Page text -
The Pärt-Bach parallel you draw with the Cello Suite opening is super interesting. I think it expresses very neatly this feat you mentioned in the beginning for Pärt's music to sound both old and new, since he basically reconstructs this tension between counterpoint and chordal harmony that exists in baroque music, but entirely on his own terms. Very cool video, thanks.
Im not saying this lightly, but you man, are the best youtuber in the world. Amazing.
Hats off gentlemen, a genius!
This video took me a couple of watches to fully grasp Pärt's style, but now i understand it, im having fun improvising at the piano. This guide broke the style down so well!
Excellent lecture, clearly explained but with the necessary depth. Thanks.
What a magnificent study and treatise. Enlightening and mind opening by equal measure. Thank you.
The clarity and excellence of this video are stunning. Your students are really fortunate and i could wish i was one of them. I’ll never listen to Pärt the same again, and my own compositions will also be affected. Thank you!
What a good video!, precisely for a composition project I am needing to use Tintinnabuli and with your explanation it has become much clearer to me; I feel happy that just after a couple of days looking for information on the subject (which I feel is not so easy to find or that they know how to explain it correctly) it is a gem to have found your content today. I thank you deeply and I hope you continue creating more content of such good quality, you deserve much more reach and recognition for your work
Incredibly high quality. So much so that I feel no words could do this video justice. A spectacular masterpiece... every second shines with clearly obvious hours of effort and dedication.
This was incredibly informative and well-made, and it gave me some newfound appreciation for the music of Pärt, which in the past I found rather dull, before listening to pieces like Da Pacem.
20/10, perfect video, thanks a lot. Keep making this high-quality job. PRICELESS
I was having a empty page syndrom for my composition: thanks, i found something! really well explained
A beautiful presentation. Thanks so much. Earned a subscription!
Great video. Nobody told me this at the conservatory.
It's surprising that this system doesn't find its way into more music syllabi. I imagine it could easily be worked into a course on minimalism, or one on tonality, or even one on serialism!
Fascinating. Great video, thanks.
The game destiny and destiny 2 uses this technique everywhere
Thank you for this video. All ideas were really clearly laid out and easy to understand. I love resources like this which give you the tools to try and start writing the music you love
Magnificent video. Thank you, this truly brings a new wat of thinking on music composition
Very simple yet very effective. Excellent, thank you.
This is wonderfull, how deep You go in to this knowledge si really impressive
This is a brilliant video. I am amazed. Please keep going, brother.
Thank you so much for this, I’ve always wondered how Pärt approached harmony and this video made it so easy to understand!

What this task involves -
List every course topic into which, according to the video comments, the system "could easily be worked".

Information supplied -
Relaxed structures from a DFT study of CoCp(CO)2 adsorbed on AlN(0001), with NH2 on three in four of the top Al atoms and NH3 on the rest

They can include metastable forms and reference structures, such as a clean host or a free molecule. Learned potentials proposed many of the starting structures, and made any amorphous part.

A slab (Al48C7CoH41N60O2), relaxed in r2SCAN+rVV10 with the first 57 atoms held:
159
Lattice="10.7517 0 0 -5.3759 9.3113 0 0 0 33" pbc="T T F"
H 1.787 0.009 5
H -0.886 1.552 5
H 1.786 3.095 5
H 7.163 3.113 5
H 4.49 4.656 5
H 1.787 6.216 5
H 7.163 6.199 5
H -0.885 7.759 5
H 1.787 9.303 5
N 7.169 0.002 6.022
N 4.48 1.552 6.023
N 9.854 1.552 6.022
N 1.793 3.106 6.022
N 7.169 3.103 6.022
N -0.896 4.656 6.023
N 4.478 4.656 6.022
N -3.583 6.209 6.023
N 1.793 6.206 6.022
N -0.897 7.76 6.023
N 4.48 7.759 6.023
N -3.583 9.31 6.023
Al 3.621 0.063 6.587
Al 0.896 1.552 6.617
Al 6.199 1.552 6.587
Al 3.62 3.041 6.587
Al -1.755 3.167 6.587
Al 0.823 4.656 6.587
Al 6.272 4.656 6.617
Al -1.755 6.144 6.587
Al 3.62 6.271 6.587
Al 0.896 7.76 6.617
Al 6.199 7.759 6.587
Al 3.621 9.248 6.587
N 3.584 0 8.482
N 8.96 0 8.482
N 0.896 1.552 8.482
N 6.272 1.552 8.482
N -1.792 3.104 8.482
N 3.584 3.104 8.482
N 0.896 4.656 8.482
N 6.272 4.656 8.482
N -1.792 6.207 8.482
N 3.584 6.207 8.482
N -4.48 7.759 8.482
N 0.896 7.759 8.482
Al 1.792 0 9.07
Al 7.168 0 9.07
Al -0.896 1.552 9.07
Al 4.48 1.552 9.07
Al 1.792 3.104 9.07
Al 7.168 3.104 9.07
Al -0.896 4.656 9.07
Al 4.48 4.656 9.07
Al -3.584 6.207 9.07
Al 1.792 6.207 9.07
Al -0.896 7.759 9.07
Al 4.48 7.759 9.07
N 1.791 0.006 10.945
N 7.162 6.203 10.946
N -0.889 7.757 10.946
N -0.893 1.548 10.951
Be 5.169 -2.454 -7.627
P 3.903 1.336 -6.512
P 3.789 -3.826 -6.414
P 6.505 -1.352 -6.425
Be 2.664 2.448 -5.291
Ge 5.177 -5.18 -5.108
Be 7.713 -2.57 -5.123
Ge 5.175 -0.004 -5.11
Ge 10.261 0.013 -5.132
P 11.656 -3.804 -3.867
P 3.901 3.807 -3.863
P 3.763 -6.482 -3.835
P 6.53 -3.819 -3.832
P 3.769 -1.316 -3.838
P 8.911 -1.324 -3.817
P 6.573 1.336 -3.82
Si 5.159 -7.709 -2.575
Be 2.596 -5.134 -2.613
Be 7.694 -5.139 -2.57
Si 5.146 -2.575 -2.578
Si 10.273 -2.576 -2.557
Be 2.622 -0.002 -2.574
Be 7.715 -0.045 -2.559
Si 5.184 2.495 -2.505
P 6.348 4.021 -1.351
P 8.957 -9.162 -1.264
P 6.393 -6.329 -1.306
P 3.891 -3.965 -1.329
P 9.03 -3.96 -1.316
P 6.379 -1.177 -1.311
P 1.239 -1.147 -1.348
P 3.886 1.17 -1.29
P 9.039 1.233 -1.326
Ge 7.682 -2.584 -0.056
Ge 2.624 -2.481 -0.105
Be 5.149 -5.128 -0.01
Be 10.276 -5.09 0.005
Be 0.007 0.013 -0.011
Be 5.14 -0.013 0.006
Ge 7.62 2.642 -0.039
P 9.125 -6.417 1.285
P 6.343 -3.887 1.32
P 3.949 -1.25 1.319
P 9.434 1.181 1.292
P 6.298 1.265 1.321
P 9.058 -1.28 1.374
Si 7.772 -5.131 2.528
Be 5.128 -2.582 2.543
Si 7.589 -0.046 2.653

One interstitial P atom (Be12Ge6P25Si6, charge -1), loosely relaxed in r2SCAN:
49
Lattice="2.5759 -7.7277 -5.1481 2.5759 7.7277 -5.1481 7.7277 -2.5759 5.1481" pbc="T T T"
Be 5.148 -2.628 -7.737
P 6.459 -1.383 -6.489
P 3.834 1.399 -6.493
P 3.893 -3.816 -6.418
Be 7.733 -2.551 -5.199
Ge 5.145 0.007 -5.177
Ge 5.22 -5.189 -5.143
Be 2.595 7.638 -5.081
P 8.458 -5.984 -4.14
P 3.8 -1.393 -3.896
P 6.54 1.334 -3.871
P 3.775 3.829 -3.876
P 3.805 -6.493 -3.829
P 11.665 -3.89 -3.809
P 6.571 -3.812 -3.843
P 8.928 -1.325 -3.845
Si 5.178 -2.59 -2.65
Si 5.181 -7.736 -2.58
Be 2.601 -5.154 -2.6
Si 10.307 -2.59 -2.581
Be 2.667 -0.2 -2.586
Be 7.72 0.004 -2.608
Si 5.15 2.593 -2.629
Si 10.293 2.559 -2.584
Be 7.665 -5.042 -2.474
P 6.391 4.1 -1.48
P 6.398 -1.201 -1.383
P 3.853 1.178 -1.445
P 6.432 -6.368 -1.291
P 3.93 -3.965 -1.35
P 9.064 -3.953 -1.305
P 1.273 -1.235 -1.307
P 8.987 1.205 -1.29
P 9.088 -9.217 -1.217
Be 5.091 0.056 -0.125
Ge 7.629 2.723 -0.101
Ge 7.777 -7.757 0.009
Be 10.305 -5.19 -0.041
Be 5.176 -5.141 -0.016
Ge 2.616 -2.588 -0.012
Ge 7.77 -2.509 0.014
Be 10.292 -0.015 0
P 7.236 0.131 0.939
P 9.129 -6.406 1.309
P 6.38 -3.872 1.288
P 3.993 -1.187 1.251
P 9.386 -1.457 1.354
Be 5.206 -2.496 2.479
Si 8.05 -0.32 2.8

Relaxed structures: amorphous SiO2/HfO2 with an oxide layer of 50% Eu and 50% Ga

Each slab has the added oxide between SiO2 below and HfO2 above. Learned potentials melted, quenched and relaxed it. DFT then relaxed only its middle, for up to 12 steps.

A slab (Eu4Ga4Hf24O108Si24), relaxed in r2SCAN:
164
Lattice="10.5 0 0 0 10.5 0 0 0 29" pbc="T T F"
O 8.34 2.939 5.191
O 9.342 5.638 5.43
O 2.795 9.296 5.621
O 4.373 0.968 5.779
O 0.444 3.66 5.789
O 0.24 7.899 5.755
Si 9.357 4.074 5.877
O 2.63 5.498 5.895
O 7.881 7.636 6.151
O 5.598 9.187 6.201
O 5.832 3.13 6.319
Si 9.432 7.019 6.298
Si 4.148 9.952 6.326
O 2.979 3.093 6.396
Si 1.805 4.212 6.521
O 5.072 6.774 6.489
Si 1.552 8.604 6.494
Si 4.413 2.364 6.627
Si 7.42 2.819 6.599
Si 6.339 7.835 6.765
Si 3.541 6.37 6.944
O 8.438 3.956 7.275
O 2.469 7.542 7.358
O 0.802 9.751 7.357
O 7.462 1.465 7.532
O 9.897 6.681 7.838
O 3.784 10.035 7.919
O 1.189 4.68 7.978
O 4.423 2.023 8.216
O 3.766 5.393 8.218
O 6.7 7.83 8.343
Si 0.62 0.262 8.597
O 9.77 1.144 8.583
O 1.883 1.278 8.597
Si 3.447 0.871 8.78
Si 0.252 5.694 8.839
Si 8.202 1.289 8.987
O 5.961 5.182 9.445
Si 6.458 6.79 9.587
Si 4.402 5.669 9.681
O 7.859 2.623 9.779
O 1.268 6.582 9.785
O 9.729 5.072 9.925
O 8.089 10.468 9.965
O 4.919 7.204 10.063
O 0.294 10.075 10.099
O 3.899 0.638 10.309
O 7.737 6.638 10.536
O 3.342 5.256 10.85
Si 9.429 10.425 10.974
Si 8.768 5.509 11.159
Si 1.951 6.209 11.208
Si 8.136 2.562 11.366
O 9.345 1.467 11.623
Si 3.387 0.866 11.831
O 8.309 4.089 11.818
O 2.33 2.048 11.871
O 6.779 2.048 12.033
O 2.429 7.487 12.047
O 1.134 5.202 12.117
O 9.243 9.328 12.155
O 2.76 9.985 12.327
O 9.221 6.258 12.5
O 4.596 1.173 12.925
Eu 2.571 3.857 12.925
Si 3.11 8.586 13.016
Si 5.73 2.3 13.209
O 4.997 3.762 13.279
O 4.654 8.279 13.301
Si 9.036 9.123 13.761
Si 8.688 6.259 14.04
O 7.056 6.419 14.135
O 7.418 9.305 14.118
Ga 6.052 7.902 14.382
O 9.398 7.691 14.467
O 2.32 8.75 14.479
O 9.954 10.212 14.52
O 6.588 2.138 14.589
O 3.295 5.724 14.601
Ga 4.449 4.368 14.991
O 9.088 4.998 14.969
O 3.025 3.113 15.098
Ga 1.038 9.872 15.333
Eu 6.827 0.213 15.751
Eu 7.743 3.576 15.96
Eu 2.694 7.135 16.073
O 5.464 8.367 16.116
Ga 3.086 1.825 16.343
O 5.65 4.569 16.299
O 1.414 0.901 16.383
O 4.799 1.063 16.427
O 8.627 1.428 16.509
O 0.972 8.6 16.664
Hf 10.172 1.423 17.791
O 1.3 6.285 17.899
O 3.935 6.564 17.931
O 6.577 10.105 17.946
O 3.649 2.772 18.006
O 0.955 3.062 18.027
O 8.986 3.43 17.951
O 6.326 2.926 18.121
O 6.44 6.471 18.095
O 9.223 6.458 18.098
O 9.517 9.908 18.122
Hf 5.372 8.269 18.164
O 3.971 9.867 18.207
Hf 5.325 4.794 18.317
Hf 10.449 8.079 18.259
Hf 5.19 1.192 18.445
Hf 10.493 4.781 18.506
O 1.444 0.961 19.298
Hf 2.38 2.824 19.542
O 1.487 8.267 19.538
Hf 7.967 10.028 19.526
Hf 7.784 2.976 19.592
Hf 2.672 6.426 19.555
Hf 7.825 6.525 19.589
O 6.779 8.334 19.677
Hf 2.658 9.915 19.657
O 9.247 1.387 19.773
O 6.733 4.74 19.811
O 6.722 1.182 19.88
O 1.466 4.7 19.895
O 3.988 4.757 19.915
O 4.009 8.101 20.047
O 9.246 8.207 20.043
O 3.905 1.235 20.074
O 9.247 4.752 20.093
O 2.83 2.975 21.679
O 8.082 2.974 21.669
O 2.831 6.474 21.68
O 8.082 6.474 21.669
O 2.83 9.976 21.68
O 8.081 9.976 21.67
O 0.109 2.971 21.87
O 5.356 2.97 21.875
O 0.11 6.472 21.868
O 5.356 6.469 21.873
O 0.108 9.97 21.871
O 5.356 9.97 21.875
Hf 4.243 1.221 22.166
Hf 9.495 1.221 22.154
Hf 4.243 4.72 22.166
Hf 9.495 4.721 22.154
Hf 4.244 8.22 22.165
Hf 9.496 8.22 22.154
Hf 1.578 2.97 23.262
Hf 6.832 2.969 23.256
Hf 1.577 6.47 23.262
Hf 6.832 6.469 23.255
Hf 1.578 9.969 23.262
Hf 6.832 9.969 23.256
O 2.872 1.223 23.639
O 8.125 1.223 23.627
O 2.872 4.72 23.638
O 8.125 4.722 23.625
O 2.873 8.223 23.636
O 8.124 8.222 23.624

Finished exercise -
- minimalism
- tonality
- serialism